The experience has marked her but she’s picked up her practice and moved on.
“I’m over it, really,” she says, though there’s still a tinge of anger in her voice. “The support I had was wonderful. I never had as many lawyer friends as I did when I went through this, and the independent OSC panel did their job. Still, when I read in the papers now about someone going through this, a little guy, not even anything to do with the OSC, I’m really sympathetic.”
But in his speech last month Wilson claimed the front end of the enforcement process, compliance, is working well.
“Across Canada, Canadian Securities Association members completed 325 continuous disclosure reviews of public issuers in the six months up to September of 2007,” he said. “Only four per cent of the issuers examined needed to be referred to enforcement. The OSC has also conducted full and special compliance reviews of portfolio managers over the past three years and just two per cent of the portfolio managers reviewed needed to be referred to enforcement.”
Still, there’s room for improvement, Wilson said, noting the current system is a “patchwork of 13 members of the CSA each accountable to its own provincial or territorial government, each with its own priorities, depth of resources and level of expertise in an imperfect mosaic. Can this complex - Byzantine - structure be changed or organized to function better? Yes. But, for now, this mosaic is the system we have to work with. It’s the hand we’ve been dealt.”
The Ontario attorney general responded shortly after the speech, announcing it would work closer with the OSC and may in fact take over prosecution of some cases many interpret as a move to bring some order to the enforcement side.
The Weinstein case was one of two which ended this year which have left a sour taste in the profession’s collective palate and which critics point to as a need to separate functions. Many in the securities arena also point to Ontario Securities Commission v. Rankin as an example of prosecution gone amuck.
Andrew Rankin was working M&A with RBC and was often away from home. His childhood chum Dan Duic, whom he’d met at Upper Canada College, had access to his home and violated Rankin’s trust by logging onto his computer and reading through files containing sensitive information about pending deals.
Duic essentially “stole” the information and used it to make stock trades which netted him up to $7 million from 1999 to 2001, about $4.5 million from Rankin’s “tips.”
When the OSC caught up to Duic he rolled over and pleaded out, agreeing to pay a $2-million fine in 2004. In their settlement with Duic it was clear the OSC was after Rankin as an alleged bigger fish.
The wording in the settlement alleged Rankin “told” or “passed on” information, though the evidence suggests he was a victim in the scheme.

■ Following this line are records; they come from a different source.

Relaxed crystal structures

KAgSe (P4/nmm), relaxed in r2SCAN:
{"group": "P4/nmm", "origin": 1, "cell": {"a": 4.51, "c": 7.685}, "sites": [["Ag", "2a", 0, 0, 0], ["K", "2c", 0, 0.5, 0.6619], ["Se", "2c", 0, 0.5, 0.2171]]}

LiAgSe (Fddd), relaxed in r2SCAN:
{"group": "Fddd", "origin": 1, "cell": {"a": 8.763, "b": 8.657, "c": 12.485}, "sites": [["Ag", "16g", 0, 0, 0.1141], ["Li", "16g", 0, 0, 0.365], ["Se", "16e", 0.2717, 0, 0]]}

Ag4SiSe4 (P-43m), relaxed in r2SCAN:
{"group": "P-43m", "cell": {"a": 5.948}, "sites": [["Ag", "1a", 0, 0, 0], ["Ag", "3d", 0.5, 0, 0], ["Si", "1b", 0.5, 0.5, 0.5], ["Se", "4e", 0.2769, 0.2769, 0.2769]]}

LiAgSe (P-43m), relaxed in r2SCAN:
{"group": "P-43m", "cell": {"a": 6.187}, "sites": [["Ag", "1a", 0, 0, 0], ["Ag", "3d", 0.5, 0, 0], ["Li", "1b", 0.5, 0.5, 0.5], ["Li", "3c", 0, 0.5, 0.5], ["Se", "4e", 0.2642, 0.2642, 0.2642]]}

Ag2MgSe2 (P-42m), relaxed in r2SCAN:
{"group": "P-42m", "cell": {"a": 5.996, "c": 6.472}, "sites": [["Ag", "1a", 0, 0, 0], ["Ag", "1c", 0, 0, 0.5], ["Ag", "2e", 0.5, 0, 0], ["Mg", "2f", 0.5, 0, 0.5], ["Se", "4n", 0.2688, 0.2688, 0.2658]]}

LiAgSe (P1), relaxed in r2SCAN:
{"group": "P1", "cell": {"a": 7.591, "b": 7.544, "c": 7.604, "alpha": 99.23, "beta": 100.16, "gamma": 119.88}, "sites": [["Ag", "1a", 0.026, 0.996, 0.989], ["Ag", "1a", 0.4306, 0.098, 0.2471], ["Ag", "1a", 0.8195, 0.1848, 0.5115], ["Ag", "1a", 0.2299, 0.2483, 0.7495], ["Ag", "1a", 0.5013, 0.4778, 0.5116], ["Ag", "1a", 0.9122, 0.5956, 0.7399], ["Li", "1a", 0.6607, 0.3443, 0.9915], ["Li", "1a", 0.0854, 0.4088, 0.2591], ["Li", "1a", 0.3204, 0.6671, 1.0034], ["Li", "1a", 0.7396, 0.761, 0.2581], ["Li", "1a", 0.1819, 0.8489, 0.495], ["Li", "1a", 0.6027, 0.9142, 0.7454], ["Se", "1a", 0.8132, 0.4872, 0.3555], ["Se", "1a", 0.6183, 0.6358, 0.8937], ["Se", "1a", 0.4501, 0.7816, 0.375], ["Se", "1a", 0.3208, 0.9594, 0.8604], ["Se", "1a", 0.1068, 0.1124, 0.3683], ["Se", "1a", 0.9514, 0.3025, 0.895]]}

Li7Ag5Se6 (C2), relaxed in r2SCAN:
{"group": "C2", "cell": {"a": 6.163, "b": 18.502, "c": 6.159, "beta": 89.83}, "sites": [["Ag", "2a", 0, 0.0049, 0], ["Ag", "2a", 0, 0.1676, 0], ["Ag", "2a", 0, 0.3274, 0], ["Ag", "2a", 0, 0.495, 0], ["Ag", "2b", 0, 0.006, 0.5], ["Li", "2a", 0, 0.6698, 0], ["Li", "2a", 0, 0.8358, 0], ["Li", "2b", 0, 0.1683, 0.5], ["Li", "2b", 0, 0.33, 0.5], ["Li", "2b", 0, 0.4976, 0.5], ["Li", "2b", 0, 0.6699, 0.5], ["Li", "2b", 0, 0.8353, 0.5], ["Se", "4c", 0.2703, 0.0897, 0.2624], ["Se", "4c", 0.2655, 0.2507, 0.7354], ["Se", "4c", 0.2519, 0.412, 0.2645]]}

Li5Ag5Cu2Se6 (C2), relaxed in r2SCAN:
{"group": "C2", "cell": {"a": 6.095, "b": 18.492, "c": 6.089, "beta": 90.26}, "sites": [["Ag", "2a", 0, 0.0049, 0], ["Ag", "2a", 0, 0.1612, 0], ["Ag", "2a", 0, 0.3453, 0], ["Ag", "2a", 0, 0.5018, 0], ["Ag", "2b", 0, 0.0195, 0.5], ["Li", "2a", 0, 0.677, 0], ["Li", "2a", 0, 0.8395, 0], ["Li", "2b", 0, 0.1752, 0.5], ["Li", "2b", 0, 0.3346, 0.5], ["Li", "2b", 0, 0.4999, 0.5], ["Cu", "2b", 0, 0.6863, 0.5], ["Cu", "2b", 0, 0.8257, 0.5], ["Se", "4c", 0.2867, 0.0978, 0.2718], ["Se", "4c", 0.2552, 0.2557, 0.7444], ["Se", "4c", 0.2686, 0.4146, 0.2793]]}

LiAgSe (C2/m), relaxed in r2SCAN:
{"group": "C2/m", "cell": {"a": 7.643, "b": 13.005, "c": 7.588, "beta": 109.61}, "sites": [["Ag", "4i", 0.8964, 0, 0.1249], ["Ag", "8j", 0.1166, 0.1646, 0.3849], ["Li", "4i", 0.3612, 0, 0.6317], ["Li", "8j", 0.3679, 0.1681, 0.1334], ["Se", "4i", 0.2774, 0, 0.2659], ["Se", "8j", 0.2307, 0.3331, 0.2298]]}

Li7Ag5Se6 (P-4m2), relaxed in r2SCAN:
{"group": "P-4m2", "cell": {"a": 4.337, "c": 18.569}, "sites": [["Ag", "1a", 0, 0, 0], ["Li", "1b", 0.5, 0.5, 0], ["Li", "2e", 0, 0, 0.1633], ["Li", "2f", 0.5, 0.5, 0.1639], ["Ag", "2e", 0, 0, 0.3319], ["Ag", "2f", 0.5, 0.5, 0.3317], ["Li", "1c", 0.5, 0.5, 0.5], ["Li", "1d", 0, 0, 0.5], ["Se", "2g", 0, 0.5, 0.0867], ["Se", "2g", 0, 0.5, 0.7619], ["Se", "2g", 0, 0.5, 0.4255]]}

Li7Ag5Se6 (P1), relaxed in r2SCAN:
{"group": "P1", "cell": {"a": 7.534, "b": 7.499, "c": 7.558, "alpha": 99.48, "beta": 99.92, "gamma": 119.62}, "sites": [["Ag", "1a", 0.026, 0.996, 0.989], ["Ag", "1a", 0.4405, 0.1161, 0.2267], ["Ag", "1a", 0.8251, 0.1984, 0.4916], ["Li", "1a", 0.2535, 0.2614, 0.738], ["Ag", "1a", 0.5245, 0.5006, 0.4877], ["Ag", "1a", 0.931, 0.6102, 0.7247], ["Li", "1a", 0.6907, 0.3566, 0.9721], ["Li", "1a", 0.1034, 0.4198, 0.2392], ["Li", "1a", 0.3357, 0.6892, -0.0162], ["Li", "1a", 0.7566, 0.778, 0.2377], ["Li", "1a", 0.1958, 0.8597, 0.4763], ["Li", "1a", 0.6161, 0.9257, 0.7283], ["Se", "1a", 0.8317, 0.503, 0.3339], ["Se", "1a", 0.621, 0.6341, 0.8698], ["Se", "1a", 0.4631, 0.7965, 0.3535], ["Se", "1a", 0.3309, 0.9827, 0.8413], ["Se", "1a", 0.1278, 0.1351, 0.3714], ["Se", "1a", 0.9795, 0.3094, 0.8714]]}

Rankin, who made no money and lost his job, was convicted at trial of tipping Duic, but that conviction was overturned and a new trial was ordered. In January Rankin settled, agreeing to pay $250,000 in costs, a lifetime ban from working in the securities industry, and a 10-year prohibition on trading securities.
“It’s ironic because it’s all about governance and the charges against me really constituted bad governance on their part. It’s a glass house,” says Weinstein, adding to call for a separation of enforcement from adjudication.